15 April - 30 May 2022

The act of storytelling is not something new, nor is it a new interest for artists, and so what becomes interesting is how different artists tell their stories in artistic languages that somehow surprise the viewer. Espousing both the internal and notions of daily life, Mabelin Castellanos 'paints' vignettes and little stories not using the tools of a painter, instead she uses the tools of a fiber artist. Carefully crafting line, depth, and perspective, she launches into many stories to quiet the chaos of modernity and asks the viewer to just be with her work and read through the often optimism and teaching moments  she finds in life. 


A few years ago The British Museum hosted an exhibition of storytelling through art, tracing through world history where art has served as the pictorial language to document our existence, our presence on this planet—from 30,000 year old wall paintings in Africa, to friezes in and around the East and beyond—highlighting our need to remember how we live and, frankly, that we have lived, that we have been here and still are; the same need can be found in the works of Castellanos. One example, Passing by The Flowering Tree (2016), shows a moment where nature becomes the distraction, honing in on a universal need to pay attention to, be responsible for, and find healing through nature and our co-existence within this world, overflowing with the possibility of not only a healthy environment but also the need we all have to use nature as the entity to save us from both chaos and extinction. Beach Picnic (2017) presents a scene we are all familiar with, but leaves us out, somehow implying that we were there, but are no longer. Is this a moment where, maybe, the subjects are off frolicking in the sea, and now, because we are not sitting under that umbrella, nature as seen in the small bird is able to infiltrate 'our space' and take what crumbs for sustenance due to our infiltrating nature's space, changing not only the landscape, but also damaging it? Is this piece serving as a guide, or even evidence of, what we carelessly do to nature in the pursuit of our happiness? 

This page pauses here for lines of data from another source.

Relaxed structures from a DFT study of Cr on Ta's site in Ta2O5 (C2/c)

They can include metastable forms and reference structures, such as a clean host or a free molecule. Learned potentials proposed many of the starting structures, and made any amorphous part.

A periodic cell (CrO120Ta47, atomic moments summing to 0.9 μB), relaxed in r2SCAN:
168
Lattice="-12.8228 0 -0.0563 -3.7247 7.3006 -10.7666 -3.7247 -7.3006 -10.7666" pbc="T T T"
O -17.835 -0.319 -20.869
O -7.646 0.553 -20.149
O -10.543 -0.345 -19.548
O -13.068 0.289 -19.009
O -15.959 -0.278 -18.72
O -18.477 0.359 -18.251
O -12.08 -2.079 -18.18
Ta -16.663 1.23 -17.654
Ta -10.237 -1.182 -17.602
O -14.879 1.95 -17.557
O -8.457 -0.483 -17.519
Ta -6.668 -1.16 -17.448
Ta -13.098 1.268 -17.446
O -17.661 -2.077 -16.898
O -11.258 0.355 -16.856
O -17.662 2.782 -16.887
O -7.334 -2.68 -16.298
O -13.774 -0.252 -16.347
O -7.349 2.155 -16.304
O -16.661 0.28 -16.068
O -10.239 -2.154 -16.031
O -10.23 2.708 -16.03
O -12.747 -2.763 -15.493
O -6.338 -0.338 -15.474
O -12.755 2.106 -15.492
Ta -17.318 -1.222 -14.951
Ta -10.896 -3.658 -14.917
Ta -10.917 1.216 -14.912
Ta -17.323 3.631 -14.947
O -9.121 -4.355 -14.823
O -15.538 -1.926 -14.85
Ta -13.764 -1.206 -14.788
O -9.139 0.503 -14.817
O -15.543 2.937 -14.844
Ta -7.337 -3.652 -14.744
Ta -7.359 1.199 -14.728
Ta -13.776 3.662 -14.731
O -11.925 -0.342 -14.168
O -11.919 4.531 -14.166
O -5.494 -2.777 -14.144
O -5.514 2.089 -14.147
O -14.441 -4.633 -13.576
O -8.009 -2.16 -13.611
O -14.427 0.274 -13.643
O -8.021 2.704 -13.608
O -14.424 5.149 -13.6
O -17.309 -5.142 -13.379
O -17.317 -0.264 -13.376
O -17.321 4.598 -13.377
O -10.914 -2.689 -13.344
O -10.915 2.177 -13.342
O -6.986 -4.518 -12.779
O -13.428 -2.075 -12.822
O -7 0.347 -12.782
O -13.418 2.784 -12.8
O -7.005 5.211 -12.784
Ta -11.556 -6.075 -12.234
Ta -5.154 -3.648 -12.197
Ta -11.541 -1.179 -12.223
Ta -5.163 1.24 -12.2
O -16.207 1.939 -12.161
Ta -11.582 3.685 -12.216
Ta -5.167 6.096 -12.204
O -9.784 -5.356 -12.135
Ta -14.358 -3.568 -12.077
O -16.179 -2.992 -12.113
O -9.779 -0.484 -12.118
Ta -14.43 1.238 -12.069
O -9.801 4.378 -12.131
Ta -8.002 -6.062 -12.029
Ta -8.001 -1.204 -12.039
Ta -8.025 3.672 -12.039
Ta -14.453 6.141 -12.021
O -12.623 -4.535 -11.481
O -6.165 -2.093 -11.459
O -12.586 0.347 -11.492
O -6.182 2.782 -11.459
O -12.603 5.224 -11.478
O -15.091 -0.282 -10.96
O -8.68 -2.705 -10.931
O -8.691 2.166 -10.923
O -15.115 4.601 -10.949
O -8.68 7.041 -10.924
O -15.054 -5.224 -10.763
O -11.572 -7.011 -10.656
O -11.604 -2.182 -10.677
O -11.581 2.706 -10.655
O -5.13 -4.625 -10.633
O -5.162 0.269 -10.633
O -5.165 5.14 -10.627
O -7.636 -5.21 -10.094
O -14.104 -2.815 -10.12
O -7.669 -0.346 -10.092
O -14.091 2.082 -10.124
O -7.684 4.526 -10.094
Ta -5.732 -6.138 -9.502
O -10.459 -4.378 -9.458
Ta -12.245 -3.699 -9.529
Ta -5.83 -1.231 -9.511
O -10.471 0.493 -9.451
Ta -12.247 1.202 -9.541
Ta -5.843 3.64 -9.51
O -10.493 5.404 -9.464
Ta -12.305 6.104 -9.545
Cr -15.08 -6.027 -9.364
Ta -8.669 -3.689 -9.37
O -4.056 -1.945 -9.419
Ta -15.107 -1.236 -9.381
Ta -8.693 1.199 -9.355
O -4.067 2.925 -9.422
Ta -15.113 3.628 -9.386
Ta -8.716 6.072 -9.356
O -13.276 -5.225 -8.813
O -6.843 -2.779 -8.78
O -13.263 -0.353 -8.811
O -6.856 2.089 -8.774
O -13.274 4.523 -8.803
O -2.917 -4.674 -8.231
O -9.351 -2.173 -8.246
O -2.951 0.264 -8.217
O -9.365 2.7 -8.235
O -2.963 5.125 -8.214
O -5.824 -5.14 -7.951
Relaxed structures: Fd-3m La2Hf2O7(110) on F-43m GaSb(110)

1 cell of La2Hf2O7(110) on 3 of GaSb(110), with [1-10] along [1-1-2]; the film is strained by −1.4% and −1.4% in the plane and +1.2% along its normal. The learned potential PET-MAD placed the film on the substrate, for up to three pairs of terminations. DFT then relaxed up to 6 Å on each side of the interface, with the rest of the substrate held and the rest of the film rigid, and the same atoms of each slab alone.

The interface (33 Ga, 20 Hf, 20 La, 70 O and 33 Sb atoms), relaxed in r2SCAN+rVV10:
176
Lattice="4.3202 6.1097 0 -8.6404 6.1097 0 0 0 57.6" pbc="T T F"
Sb -2.166 1.736 6.874
Sb -6.486 7.846 6.874
Sb -2.166 7.846 6.874
Ga -0.007 0.458 7.654
Ga -4.328 6.568 7.654
Ga -0.007 6.568 7.654
Ga -2.155 3.026 9.212
Ga -6.476 9.136 9.212
Ga -2.156 9.136 9.212
Sb -4.317 4.568 9.34
Sb 0.003 4.568 9.34
Sb -4.317 10.677 9.34
Sb -2.157 1.552 11.447
Sb -6.477 7.662 11.447
Sb -2.157 7.662 11.447
Ga 0.003 0.015 11.483
Ga -4.317 6.124 11.483
Ga 0.003 6.124 11.483
Ga -2.16 3.055 13.628
Ga 2.16 3.055 13.628
Sb -4.32 4.582 13.628
Sb 0 4.582 13.628
Ga -2.16 9.165 13.628
Sb -4.32 10.692 13.628
Ga 0 0 15.789
Sb -2.16 1.527 15.789
Ga -4.32 6.11 15.789
Ga 0 6.11 15.789
Sb -6.48 7.637 15.789
Sb -2.16 7.637 15.789
Ga -2.16 3.055 17.949
Ga 2.16 3.055 17.949
Sb -4.32 4.582 17.949
Sb 0 4.582 17.949
Ga -2.16 9.165 17.949
Sb -4.32 10.692 17.949
Ga 0 0 20.109
Sb -2.16 1.527 20.109
Ga -4.32 6.11 20.109
Ga 0 6.11 20.109
Sb -6.48 7.637 20.109
Sb -2.16 7.637 20.109
Ga -2.16 3.055 22.269
Ga 2.16 3.055 22.269
Sb -4.32 4.582 22.269
Sb 0 4.582 22.269
Ga -2.16 9.165 22.269
Sb -4.32 10.692 22.269
Ga -0.006 0.004 24.399
Sb -2.157 1.539 24.396
Ga -4.332 6.136 24.414
Sb -2.121 7.61 24.429
Ga 0.032 6.075 24.476
Sb -6.503 7.662 24.454
Sb -4.31 10.526 26.443
Ga -2.102 3.153 26.465
Sb -4.326 4.574 26.566
Ga -2.132 9.071 26.627
Ga 2.076 3.031 26.67
Sb 0.008 4.698 26.754
Ga 0.102 0.286 28.066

Inarguably, it is the questions that Castellanos' works stimulate from the viewer that render her a storyteller. Her stories serve as reminders of what we do, what surrounds us, and leads us to decipher her meaning akin to the way ancient friezes on temples document feasts, daily activities, and where we fit into this world. Castellanos’ works further suggest that not only is she telling stories, but offering the viewer an opportunity to learn, and more importantly, to just be. Castellanos invites the viewer to become and accept our ontology of being-ness, that we are here, and this is what we do. Because her stories are stark and void of distraction, insisting that we focus on what she wants us to hone in on—because these are pretty much all universals—Castellanos, like Plato, Homer, and their contemporaries across time, presents works that can be likened to heroic poems, following the path of her 'every' person through life. As these poems often glorified and warned, so too can one ascribe this characteristic to Castellanos, establishing her as a 21st Century heroic story-teller through fiber.